• Exercise set
- a) According to the text on FRFC and ILA, how much was paid to obtain the extension of repayment of the Trust Company loan?
- b) Does the text on FRFC and ILA agree with each of these statements? Reply yes or no to each and quote the deciding words exactly. (i) Repayment of the Trust Company loan was extended to 2 January 1991. (ii) Under the proposed service agreement, ILA was to bear the operating costs of FRFC. (iii) The private placement effort had failed by October 1990.

• Text block
────
An extension to 2 January 1991 of repayment of the Trust Company loan was obtained upon payment of $600,000. In addition, a proposed service agreement between FRFC and ILA was drafted "under which FRFC was to bear the operating costs of ILA to assure operating profits at the ILA level." Finally, the law firm began work on a private placement of preferred stock to raise capital.


By October 1990, the private placement effort had failed, and FRFC owed ILA an additional $600,000 in connection with the unsuccessful offering. According to plaintiff's complaint, notwithstanding the service agreement between FRFC and ILA, ILA was required to spend "more than $2 million which should have been the responsibility of FRFC."
────
• Given information

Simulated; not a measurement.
{"material": "amorphous SiO₂/largely crystalline HfO₂ with an oxide layer of 75% La and 25% Hg", "family": "dipole layers between amorphous silica and largely crystalline hafnia", "design": {"dopant": "La", "codopant": "Hg", "share": 25}, "added_cations_1e14_per_cm2": {"Hg": 1.81, "La": 5.44}, "method": "Learned potentials made this structure. NEP89 quenched the two films, and PET-MAD relaxed them, and then, with every mass set to 25 u, melted the middle of the stack at 5000 K, held it at 3200 K for 4.5 ps, cooled it to 1400 K in 9 ps and then to 100 K, and relaxed it. r²SCAN at 500 eV (PAW, Γ point, dipole correction) then relaxed it for up to 12 steps, towards 0.12 eV/Å. Atoms tagged 0 stayed where the potentials put them, and those tagged 2 moved as one body. The undoped stacks' and crystalline oxides' values were calculated beforehand in the DFT code, with the same PAW files. A threshold shift is the vacuum step of a blank, which is the same stack with a layer of HfO₂, less this stack's.", "check_against_measurements": "This method missed its check: for six elements, differences between mean shifts were 0.32 V off, where 0.25 was allowed and predicting no change gives 0.44. That supports a large change's direction, and not its size. The other quantities are unchecked. No measured shift was compared for Hg.", "limits": "There is no silicon channel, gate metal or fixed charge, and the layer was put at the interface by hand. The potentials have no explicit long-range electrostatics. PET-MAD's energies favour large dipoles more than r²SCAN's do, so it probably exaggerates differences between layers. The slab's free faces can set its gap. The melt's height is fixed by an assumed volume for each oxide, which the added thickness mostly repeats.", "note": "This is one small glass. Its step scatters from glass to glass by 0.6 to 1.2 V, depending on the layer, so only the mean of many is a prediction. A state's shares are as the DFT code divides it among the atoms, and another division would give other shares.", "zero_of_the_shifts": "The blank only adds HfO₂ to HfO₂, which should shift nothing, yet its vacuum step lies 0.26 ± 0.05 V from that of the stack with no layer, for an unknown cause. So the zero of these shifts is unsure by about that much, and those from the blank were mostly more negative than the measured ones.", "threshold_shift_of_all_cells_V": {"mean": -0.756, "standard_error": 0.068, "cells": 102, "mean_from_the_stack_with_no_layer": -0.483}, "r2SCAN": {"vacuum_step_hafnia_less_silica_eV": -0.917, "slab_gap_eV": 2.282, "highest_filled_state_shares": {"Si": 0.0, "O": 0.95, "Hf": 0.03, "La": 0.02, "Hg": 0.0}, "lowest_empty_state_shares": {"Si": 0.01, "O": 0.5, "Hf": 0.04, "La": 0.01, "Hg": 0.45}, "threshold_shift_V": -0.71, "largest_force_left_eV_per_angstrom": 0.499, "dopants": {"Hg": {"effective_coordination_number": 2.52, "oxygen_bond_angstrom": 2.164, "share_of_its_oxygens_on_Si": 0.4, "share_of_its_oxygens_on_Hf": 0.8}, "La": {"effective_coordination_number": 5.79, "oxygen_bond_angstrom": 2.438, "share_of_its_oxygens_on_Si": 0.21, "share_of_its_oxygens_on_Hf": 0.79}}, "Si_O_Si_bridges": 43, "oxygens_on_one_Si": 10, "O_O_bonds": 0}, "structure_from_the_learned_potentials": {"cell_angstrom": [10.5, 10.5, 29.0], "elements": "Si Si O O Si O O Si O Si Si Si O O O O Si Si O O O O Si O O O O O Si O Si O O O O O Si O Si O Si O O O O O O O O O Si O Si Si Si Si O Si O O O O O Si Si O O O O O O Si O O O O O O Hf O O O O O Hf O O Hf O Hf O O Hf O O O Hf Hf O Hf Hf O O Hf O O O O Hf Hf O Hf Hf Hf O O O O Hf O O O O O O O Hf O Hf Hf O O Hf O O O O Hf Hf Hf O Hf O O La La O Hg O O O O La Hg O O O La O La O La O", "tags": "1001111011100101110100101010010110101001110001111110100011100001001110101122122121122222211111211212222112122221212111122211111121222121212111221111111111111111111", "positions_angstrom": [[1.742, 10.159, 14.545], [10.06, 7.42, 6.11], [2.42, 7.739, 7.249], [3.605, 8.112, 9.556], [3.482, 0.17, 16.944], [0.651, 3.386, 9.326], [6.108, 5.75, 9.772], [6.4, 3.985, 6.657], [5.527, 10.177, 10.343], [2.423, 1.279, 11.841], [7.924, 2.495, 11.421], [7.18, 6.887, 5.804], [9.618, 8.591, 7.162], [10.118, 9.631, 12.111], [2.889, 2.609, 8.173], [0.518, 9.321, 9.519], [0.414, 3.411, 10.936], [7.361, 4.75, 9.41], [6.654, 5.325, 5.714], [9.755, 7.392, 10.96], [2.307, 5.9, 5.453], [6.117, 7.909, 5.073], [4.902, 5.278, 10.799], [0.992, 3.598, 6.647], [4.077, 4.236, 9.847], [8.722, 7.001, 5.244], [3.914, 1.532, 17.697], [6.251, 1.048, 8.22], [8.091, 9.01, 7.527], [5.498, 4.733, 12.158], [3.432, 8.661, 8.099], [2.05, 0.584, 10.436], [2.87, 9.662, 18.128], [0.709, 1.144, 8.094], [7.18, 3.446, 10.335], [4.889, 4.062, 7.226], [9.374, 5.86, 11.245], [2.571, 5.163, 7.927], [4.986, 8.916, 5.698], [1.692, 7.995, 11.444], [1.48, 0.032, 9.019], [2.292, 0.527, 15.846], [0.806, 8.001, 5.206], [0.138, 6.085, 6.871], [6.625, 2.439, 6.076], [7.38, 2.802, 12.92], [7.608, 1.038, 10.735], [8.339, 5.678, 12.47], [1.692, 2.738, 11.745], [8.758, 5.421, 9.795], [3.235, 7.87, 11.08], [2.778, 10.134, 8.092], [0.244, 8.665, 11.024], [1.266, 2.675, 7.982], [3.678, 4.028, 8.293], [6.469, 0.862, 6.596], [3.883, 6.436, 11.365], [4.988, 10.337, 11.865], [9.55, 2.629, 11.329], [7.447, 4.266, 7.856], [7.717, 10.283, 6.54], [4.834, 8.659, 7.305], [3.55, 8.438, 5.012], [6.819, 0.256, 9.559], [1.484, 5.181, 6.701], [7.299, 7.582, 7.29], [4.061, 1.205, 11.968], [7.782, 9.549, 9.021], [1.971, 0.505, 13.185], [5.354, 0.035, 5.671], [3.988, 9.011, 11.985], [2.321, 7.546, 5.634], [2.402, 0.635, 20.318], [10.245, 4.49, 19.852], [3.639, 4.319, 23.937], [6.084, 7.814, 23.985], [6.83, 10.288, 17.947], [6.404, 6.062, 22.173], [7.521, 0.814, 22.453], [7.574, 7.552, 20.404], [3.683, 6.058, 21.977], [2.437, 4.076, 20.197], [10.239, 7.935, 19.814], [8.938, 9.561, 21.976], [7.521, 4.313, 22.459], [8.892, 7.814, 23.934], [3.638, 0.814, 23.928], [2.272, 7.811, 22.454], [6.079, 0.809, 23.978], [4.272, 4.881, 16.264], [0.868, 6.31, 17.263], [7.539, 4.647, 20.285], [1.035, 9.589, 19.518], [2.48, 8.686, 14.559], [8.885, 0.816, 23.929], [6.15, 6.801, 14.366], [1.956, 6.918, 15.669], [10.186, 6.061, 23.562], [2.416, 8.214, 20.331], [2.272, 4.313, 22.459], [4.937, 9.559, 23.556], [6.403, 2.564, 22.17], [1.158, 9.562, 22.175], [1.067, 4.356, 18.284], [3.927, 6.911, 16.48], [6.083, 4.309, 23.988], [7.99, 4.962, 15.467], [8.931, 2.567, 21.976], [4.934, 6.06, 23.564], [2.269, 0.814, 22.457], [3.682, 2.57, 21.978], [9.102, 6.222, 19.927], [7.524, 7.811, 22.458], [6.366, 1.568, 18.745], [1.153, 6.061, 22.168], [10.406, 9.895, 17.891], [4.711, 10.008, 16.105], [8.427, 2.449, 18.391], [9.631, 2.372, 19.974], [8.89, 4.319, 23.934], [3.685, 9.559, 21.972], [1.152, 2.562, 22.167], [7.671, 1.09, 20.338], [5.185, 7.963, 19.161], [5.213, 3.244, 19.465], [8.394, 6.163, 18.046], [3.423, 2.399, 19.573], [8.173, 0.568, 15.146], [10.184, 9.561, 23.564], [7.709, 4.198, 17.363], [0.834, 7.809, 23.984], [0.828, 0.814, 23.986], [4.934, 2.562, 23.563], [10.261, 0.52, 20.228], [0.832, 4.31, 23.985], [6.491, 2.631, 16.923], [3.641, 7.812, 23.927], [4.048, 9.392, 19.886], [10.183, 2.562, 23.561], [9.439, 6.305, 16.192], [0.736, 2.398, 18.514], [6.778, 4.947, 13.652], [6.408, 9.56, 22.165], [8.931, 6.064, 21.976], [6.177, 1.529, 14.828], [8.394, 9.505, 19.455], [0.188, 10.046, 14.884], [4.521, 7.969, 14.043], [5.4, 3.95, 14.854], [5.903, 5.35, 17.526], [2.658, 5.266, 14.988], [0.232, 4.943, 11.44], [8.768, 9.16, 13.935], [0.826, 3.446, 14.491], [3.006, 4.127, 17.615], [6.016, 10.241, 13.085], [4.946, 0.679, 19.934], [9.994, 1.141, 16.551], [8.282, 7.939, 15.992], [6.064, 8.059, 16.917], [9.851, 4.237, 17.01], [5.363, 5.594, 19.869], [0.137, 6.973, 14.762]]}, "structure_after_r2SCAN": {"cell_angstrom": [10.5, 10.5, 29.0], "elements": "Si Si O O Si O O Si O Si Si Si O O O O Si Si O O O O Si O O O O O Si O Si O O O O O Si O Si O Si O O O O O O O O O Si O Si Si Si Si O Si O O O O O Si Si O O O O O O Si O O O O O O Hf O O O O O Hf O O Hf O Hf O O Hf O O O Hf Hf O Hf Hf O O Hf O O O O Hf Hf O Hf Hf Hf O O O O Hf O O O O O O O Hf O Hf Hf O O Hf O O O O Hf Hf Hf O Hf O O La La O Hg O O O O La Hg O O O La O La O La O", "tags": "1001111011100101110100101010010110101001110001111110100011100001001110101122122121122222211111211212222112122221212111122211111121222121212111221111111111111111111", "positions_angstrom": [[1.782, 9.992, 14.352], [10.06, 7.42, 6.11], [2.42, 7.739, 7.249], [3.658, 8.077, 9.539], [3.561, 0.005, 16.664], [0.694, 3.395, 9.339], [6.142, 5.728, 9.765], [6.4, 3.985, 6.657], [5.529, 10.118, 10.277], [2.488, 1.269, 11.783], [8.024, 2.431, 11.349], [7.18, 6.887, 5.804], [9.618, 8.591, 7.162], [10.197, 9.775, 11.898], [2.889, 2.609, 8.173], [0.578, 9.257, 9.432], [0.473, 3.391, 10.941], [7.42, 4.765, 9.4], [6.654, 5.325, 5.714], [9.764, 7.416, 11.07], [2.307, 5.9, 5.453], [6.117, 7.909, 5.073], [4.942, 5.24, 10.777], [0.992, 3.598, 6.647], [4.088, 4.218, 9.842], [8.722, 7.001, 5.244], [3.988, 1.37, 17.396], [6.251, 1.048, 8.22], [8.091, 9.01, 7.527], [5.562, 4.653, 12.102], [3.432, 8.661, 8.099], [2.057, 0.619, 10.385], [3.036, 9.428, 17.802], [0.709, 1.144, 8.094], [7.321, 3.44, 10.304], [4.889, 4.062, 7.226], [9.414, 5.859, 11.255], [2.571, 5.163, 7.927], [4.986, 8.916, 5.698], [1.719, 7.974, 11.392], [1.482, 0.027, 8.989], [2.313, 0.383, 15.64], [0.806, 8.001, 5.206], [0.138, 6.085, 6.871], [6.625, 2.439, 6.076], [7.484, 2.704, 12.847], [7.635, 0.997, 10.69], [8.38, 5.625, 12.475], [1.766, 2.755, 11.791], [8.8, 5.481, 9.789], [3.256, 7.822, 11.045], [2.778, 10.134, 8.092], [0.288, 8.668, 10.947], [1.266, 2.675, 7.982], [3.678, 4.028, 8.293], [6.469, 0.862, 6.596], [3.926, 6.398, 11.368], [5.038, 10.273, 11.807], [9.651, 2.536, 11.313], [7.447, 4.266, 7.856], [7.717, 10.283, 6.54], [4.834, 8.659, 7.305], [3.55, 8.438, 5.012], [6.824, 0.227, 9.526], [1.484, 5.181, 6.701], [7.299, 7.582, 7.29], [4.127, 1.147, 11.918], [7.802, 9.527, 9.024], [2.009, 0.456, 13.075], [5.354, 0.035, 5.671], [4.035, 8.942, 11.987], [2.321, 7.546, 5.634], [2.613, 0.337, 19.986], [10.52, 4.271, 19.523], [3.823, 4.059, 23.57], [6.268, 7.553, 23.617], [6.956, 10.093, 17.634], [6.588, 5.801, 21.805], [7.705, 0.553, 22.085], [7.815, 7.305, 19.996], [3.867, 5.798, 21.609], [2.776, 3.943, 19.772], [10.463, 7.683, 19.477], [9.122, 9.301, 21.608], [7.705, 4.052, 22.091], [9.076, 7.553, 23.566], [3.822, 0.554, 23.56], [2.456, 7.55, 22.087], [6.263, 0.549, 23.61], [4.543, 4.904, 15.851], [1.006, 6.046, 16.923], [7.684, 4.437, 19.706], [1.233, 9.335, 19.191], [2.56, 8.563, 14.368], [9.069, 0.555, 23.562], [5.939, 6.279, 14.525], [2.107, 6.87, 15.464], [10.37, 5.801, 23.194], [2.631, 7.926, 19.964], [2.456, 4.052, 22.091], [5.121, 9.299, 23.189], [6.587, 2.303, 21.803], [1.342, 9.302, 21.807], [1.46, 4.156, 18.026], [3.978, 6.875, 16.264], [6.267, 4.048, 23.621], [8.164, 4.6, 15.391], [9.115, 2.306, 21.609], [5.119, 5.8, 23.197], [2.453, 0.553, 22.09], [3.866, 2.309, 21.611], [9.355, 6.005, 19.588], [7.708, 7.551, 22.091], [6.578, 1.34, 18.547], [1.337, 5.8, 21.8], [10.586, 9.672, 17.598], [4.787, 9.883, 15.79], [8.797, 2.329, 18.028], [9.937, 2.158, 19.664], [9.074, 4.059, 23.567], [3.869, 9.299, 21.605], [1.336, 2.302, 21.8], [7.923, 0.887, 19.975], [5.354, 7.72, 18.868], [5.37, 3.004, 19.15], [8.908, 5.723, 17.644], [3.61, 2.076, 19.312], [8.306, 0.508, 14.896], [10.368, 9.3, 23.196], [7.675, 4.061, 17.366], [1.018, 7.549, 23.617], [1.012, 0.553, 23.618], [5.118, 2.302, 23.196], [10.48, 0.29, 19.904], [1.016, 4.049, 23.617], [6.635, 2.445, 16.802], [3.825, 7.552, 23.559], [4.222, 9.154, 19.573], [10.367, 2.302, 23.194], [9.512, 6.105, 15.746], [1.169, 2.204, 18.346], [6.904, 4.614, 13.555], [6.592, 9.3, 21.797], [9.115, 5.803, 21.608], [6.203, 1.289, 14.835], [8.647, 9.286, 19.107], [0.235, 9.796, 14.647], [4.724, 7.715, 13.738], [5.509, 3.608, 14.669], [6.044, 5.274, 17.28], [2.992, 5.343, 14.475], [0.257, 4.916, 11.461], [8.752, 9.242, 13.583], [1.283, 4.038, 14.43], [3.246, 4.128, 17.086], [6.139, 10.099, 12.951], [5.123, 0.457, 19.627], [10.195, 1.046, 16.278], [8.383, 7.688, 15.526], [6.15, 7.946, 16.687], [10.716, 3.454, 16.125], [5.306, 5.346, 19.595], [0.399, 6.478, 14.395]]}, "run_times": ["melt and quench of 2 cells with the learned potential PET-MAD, 64 runs (163 atoms): 2,840 to 6,545 s each on 4 vCPUs (AMD EPYC, Intel Xeon).", "r²SCAN relaxation, 112 runs (163 atoms): 130 to 1,193 s each on 16 vCPUs (AMD EPYC, Intel Xeon).", "HSE06 single point, 4 runs (163 atoms): 837 to 1,008 s each on 16 vCPUs (Intel Xeon)."]}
────
• Task-by-task results
- a) $600,000

- b) (i) Yes: "An extension to 2 January 1991 of repayment of the Trust Company loan was obtained". (ii) No: "FRFC was to bear the operating costs of ILA". (iii) Yes: "By October 1990, the private placement effort had failed".